Lines from the line with "0.6144 0.6355 0.3785" to the line with "At 0 K, HSE06" in the entries below, and only those, must be output exactly, with both ends included.

Dataset entries

________________________

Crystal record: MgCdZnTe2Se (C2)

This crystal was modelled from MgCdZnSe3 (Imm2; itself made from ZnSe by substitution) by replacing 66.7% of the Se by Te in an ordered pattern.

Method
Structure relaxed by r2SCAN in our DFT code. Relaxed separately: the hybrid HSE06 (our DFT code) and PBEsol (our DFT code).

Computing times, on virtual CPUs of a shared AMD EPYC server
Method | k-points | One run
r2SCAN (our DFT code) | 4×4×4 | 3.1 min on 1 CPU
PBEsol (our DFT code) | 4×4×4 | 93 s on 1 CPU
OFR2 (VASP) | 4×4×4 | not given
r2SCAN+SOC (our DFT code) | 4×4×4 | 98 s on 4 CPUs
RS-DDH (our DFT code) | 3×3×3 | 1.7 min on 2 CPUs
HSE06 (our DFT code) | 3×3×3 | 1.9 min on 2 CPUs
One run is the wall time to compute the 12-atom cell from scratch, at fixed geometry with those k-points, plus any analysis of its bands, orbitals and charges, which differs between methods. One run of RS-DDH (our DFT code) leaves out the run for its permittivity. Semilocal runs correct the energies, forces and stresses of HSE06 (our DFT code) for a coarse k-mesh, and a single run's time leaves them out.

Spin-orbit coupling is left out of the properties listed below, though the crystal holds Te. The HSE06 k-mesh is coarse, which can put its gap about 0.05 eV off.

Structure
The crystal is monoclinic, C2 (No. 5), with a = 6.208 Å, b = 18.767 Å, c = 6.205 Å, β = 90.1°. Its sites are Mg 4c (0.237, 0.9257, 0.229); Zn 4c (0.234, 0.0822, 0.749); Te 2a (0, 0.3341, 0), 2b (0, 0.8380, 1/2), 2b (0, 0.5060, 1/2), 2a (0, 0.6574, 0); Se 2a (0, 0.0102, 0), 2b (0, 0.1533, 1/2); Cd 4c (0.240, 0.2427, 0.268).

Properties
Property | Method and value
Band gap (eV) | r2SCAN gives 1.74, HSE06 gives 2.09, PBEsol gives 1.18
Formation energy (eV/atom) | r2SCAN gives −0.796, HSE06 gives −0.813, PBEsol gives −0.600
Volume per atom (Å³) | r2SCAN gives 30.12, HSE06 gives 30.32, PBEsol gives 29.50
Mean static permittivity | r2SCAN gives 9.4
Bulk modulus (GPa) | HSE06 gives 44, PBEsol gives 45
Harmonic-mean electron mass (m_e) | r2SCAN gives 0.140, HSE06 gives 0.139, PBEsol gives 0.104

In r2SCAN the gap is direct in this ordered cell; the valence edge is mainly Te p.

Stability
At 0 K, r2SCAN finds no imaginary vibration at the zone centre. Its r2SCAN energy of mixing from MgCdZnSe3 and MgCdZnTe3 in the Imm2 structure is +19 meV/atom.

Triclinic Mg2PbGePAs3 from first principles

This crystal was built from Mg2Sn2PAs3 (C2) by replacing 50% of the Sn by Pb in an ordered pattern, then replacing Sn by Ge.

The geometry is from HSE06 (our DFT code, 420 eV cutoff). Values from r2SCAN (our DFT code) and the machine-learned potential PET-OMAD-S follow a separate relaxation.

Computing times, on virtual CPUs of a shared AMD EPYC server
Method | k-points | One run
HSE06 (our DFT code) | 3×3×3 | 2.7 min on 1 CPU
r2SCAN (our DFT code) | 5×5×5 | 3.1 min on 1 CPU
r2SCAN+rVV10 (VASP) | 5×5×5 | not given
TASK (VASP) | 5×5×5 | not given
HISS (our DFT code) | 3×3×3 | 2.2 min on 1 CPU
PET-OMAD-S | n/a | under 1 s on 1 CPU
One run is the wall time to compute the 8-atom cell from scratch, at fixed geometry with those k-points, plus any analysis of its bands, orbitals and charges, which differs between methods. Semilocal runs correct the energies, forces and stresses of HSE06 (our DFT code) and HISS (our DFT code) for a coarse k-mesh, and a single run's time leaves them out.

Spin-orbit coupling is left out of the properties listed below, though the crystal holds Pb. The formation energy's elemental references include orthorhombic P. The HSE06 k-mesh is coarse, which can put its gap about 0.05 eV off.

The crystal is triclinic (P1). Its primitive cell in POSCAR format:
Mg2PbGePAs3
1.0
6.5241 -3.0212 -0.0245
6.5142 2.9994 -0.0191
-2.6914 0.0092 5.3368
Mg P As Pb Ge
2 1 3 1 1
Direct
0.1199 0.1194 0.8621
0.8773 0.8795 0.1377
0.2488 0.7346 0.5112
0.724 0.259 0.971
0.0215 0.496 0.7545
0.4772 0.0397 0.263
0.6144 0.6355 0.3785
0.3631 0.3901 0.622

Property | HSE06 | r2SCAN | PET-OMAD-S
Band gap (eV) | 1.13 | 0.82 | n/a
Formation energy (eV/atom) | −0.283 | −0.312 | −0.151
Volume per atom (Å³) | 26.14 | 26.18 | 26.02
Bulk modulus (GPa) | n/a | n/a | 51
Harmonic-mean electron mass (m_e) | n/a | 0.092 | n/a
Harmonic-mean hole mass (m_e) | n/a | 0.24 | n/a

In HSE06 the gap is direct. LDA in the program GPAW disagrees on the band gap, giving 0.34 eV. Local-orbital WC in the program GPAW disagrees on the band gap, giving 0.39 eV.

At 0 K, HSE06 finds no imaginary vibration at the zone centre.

________________________

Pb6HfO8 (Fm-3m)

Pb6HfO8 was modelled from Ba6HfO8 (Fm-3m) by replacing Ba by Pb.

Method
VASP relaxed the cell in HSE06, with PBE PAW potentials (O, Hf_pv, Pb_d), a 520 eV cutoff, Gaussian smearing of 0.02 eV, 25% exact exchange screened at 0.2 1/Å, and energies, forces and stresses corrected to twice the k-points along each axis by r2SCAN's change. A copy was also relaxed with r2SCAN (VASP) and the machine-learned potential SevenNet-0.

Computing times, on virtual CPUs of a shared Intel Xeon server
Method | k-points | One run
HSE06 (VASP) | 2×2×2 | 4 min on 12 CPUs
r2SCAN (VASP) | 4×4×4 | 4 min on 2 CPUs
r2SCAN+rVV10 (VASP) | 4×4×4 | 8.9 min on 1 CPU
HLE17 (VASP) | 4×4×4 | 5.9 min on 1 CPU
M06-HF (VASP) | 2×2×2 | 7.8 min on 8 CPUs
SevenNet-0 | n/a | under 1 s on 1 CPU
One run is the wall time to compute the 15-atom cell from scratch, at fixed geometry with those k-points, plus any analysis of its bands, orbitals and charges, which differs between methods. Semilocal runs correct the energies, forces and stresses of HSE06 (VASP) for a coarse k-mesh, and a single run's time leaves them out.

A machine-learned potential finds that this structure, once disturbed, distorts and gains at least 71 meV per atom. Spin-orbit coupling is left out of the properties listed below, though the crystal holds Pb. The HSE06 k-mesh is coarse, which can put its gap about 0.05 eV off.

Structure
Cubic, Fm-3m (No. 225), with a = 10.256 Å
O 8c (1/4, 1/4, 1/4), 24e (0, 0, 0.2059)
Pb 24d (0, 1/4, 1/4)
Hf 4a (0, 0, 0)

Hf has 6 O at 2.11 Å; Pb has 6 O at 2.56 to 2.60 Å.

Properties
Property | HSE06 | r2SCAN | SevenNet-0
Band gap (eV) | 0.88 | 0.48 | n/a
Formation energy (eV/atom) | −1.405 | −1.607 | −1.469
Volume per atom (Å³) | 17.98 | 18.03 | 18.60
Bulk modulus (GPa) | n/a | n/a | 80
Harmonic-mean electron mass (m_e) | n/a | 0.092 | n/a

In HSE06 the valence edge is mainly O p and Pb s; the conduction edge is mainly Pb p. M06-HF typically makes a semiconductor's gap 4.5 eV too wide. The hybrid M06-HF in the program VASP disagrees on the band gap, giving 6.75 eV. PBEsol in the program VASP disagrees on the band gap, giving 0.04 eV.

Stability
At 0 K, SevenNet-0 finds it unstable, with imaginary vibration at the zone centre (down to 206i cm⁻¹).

________________________

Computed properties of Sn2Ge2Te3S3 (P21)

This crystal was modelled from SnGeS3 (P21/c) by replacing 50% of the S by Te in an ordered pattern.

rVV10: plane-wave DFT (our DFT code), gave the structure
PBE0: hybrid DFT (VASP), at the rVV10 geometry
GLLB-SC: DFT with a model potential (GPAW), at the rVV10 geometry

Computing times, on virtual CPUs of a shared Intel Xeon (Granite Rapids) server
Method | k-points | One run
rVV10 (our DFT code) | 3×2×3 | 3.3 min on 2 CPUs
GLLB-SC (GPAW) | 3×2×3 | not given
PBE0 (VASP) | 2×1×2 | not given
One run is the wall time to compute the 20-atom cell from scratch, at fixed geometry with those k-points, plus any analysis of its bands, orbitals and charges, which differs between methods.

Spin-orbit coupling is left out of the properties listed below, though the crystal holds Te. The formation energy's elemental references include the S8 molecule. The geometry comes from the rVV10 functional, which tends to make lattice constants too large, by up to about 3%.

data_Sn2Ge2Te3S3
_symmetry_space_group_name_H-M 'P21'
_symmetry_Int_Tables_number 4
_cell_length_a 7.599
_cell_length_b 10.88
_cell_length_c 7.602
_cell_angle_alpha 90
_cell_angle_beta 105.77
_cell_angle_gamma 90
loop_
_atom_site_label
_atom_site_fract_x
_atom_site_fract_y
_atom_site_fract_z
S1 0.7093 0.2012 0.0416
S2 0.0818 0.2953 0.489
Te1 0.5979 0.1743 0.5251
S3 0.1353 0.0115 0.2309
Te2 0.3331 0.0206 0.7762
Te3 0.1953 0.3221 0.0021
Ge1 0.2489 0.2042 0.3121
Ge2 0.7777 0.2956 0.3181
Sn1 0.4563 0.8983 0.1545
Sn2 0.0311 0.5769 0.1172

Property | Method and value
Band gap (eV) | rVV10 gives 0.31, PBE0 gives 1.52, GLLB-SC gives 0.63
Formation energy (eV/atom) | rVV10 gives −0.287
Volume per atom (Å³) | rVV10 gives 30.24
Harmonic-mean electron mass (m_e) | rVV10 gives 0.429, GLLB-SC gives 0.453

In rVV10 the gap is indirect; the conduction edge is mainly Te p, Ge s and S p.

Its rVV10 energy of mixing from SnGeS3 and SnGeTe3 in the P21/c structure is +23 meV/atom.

________________________

## Solution for this problem
0.6144 0.6355 0.3785
0.3631 0.3901 0.622

Property | HSE06 | r2SCAN | PET-OMAD-S
Band gap (eV) | 1.13 | 0.82 | n/a
Formation energy (eV/atom) | −0.283 | −0.312 | −0.151
Volume per atom (Å³) | 26.14 | 26.18 | 26.02
Bulk modulus (GPa) | n/a | n/a | 51
Harmonic-mean electron mass (m_e) | n/a | 0.092 | n/a
Harmonic-mean hole mass (m_e) | n/a | 0.24 | n/a

In HSE06 the gap is direct. LDA in the program GPAW disagrees on the band gap, giving 0.34 eV. Local-orbital WC in the program GPAW disagrees on the band gap, giving 0.39 eV.

At 0 K, HSE06 finds no imaginary vibration at the zone centre.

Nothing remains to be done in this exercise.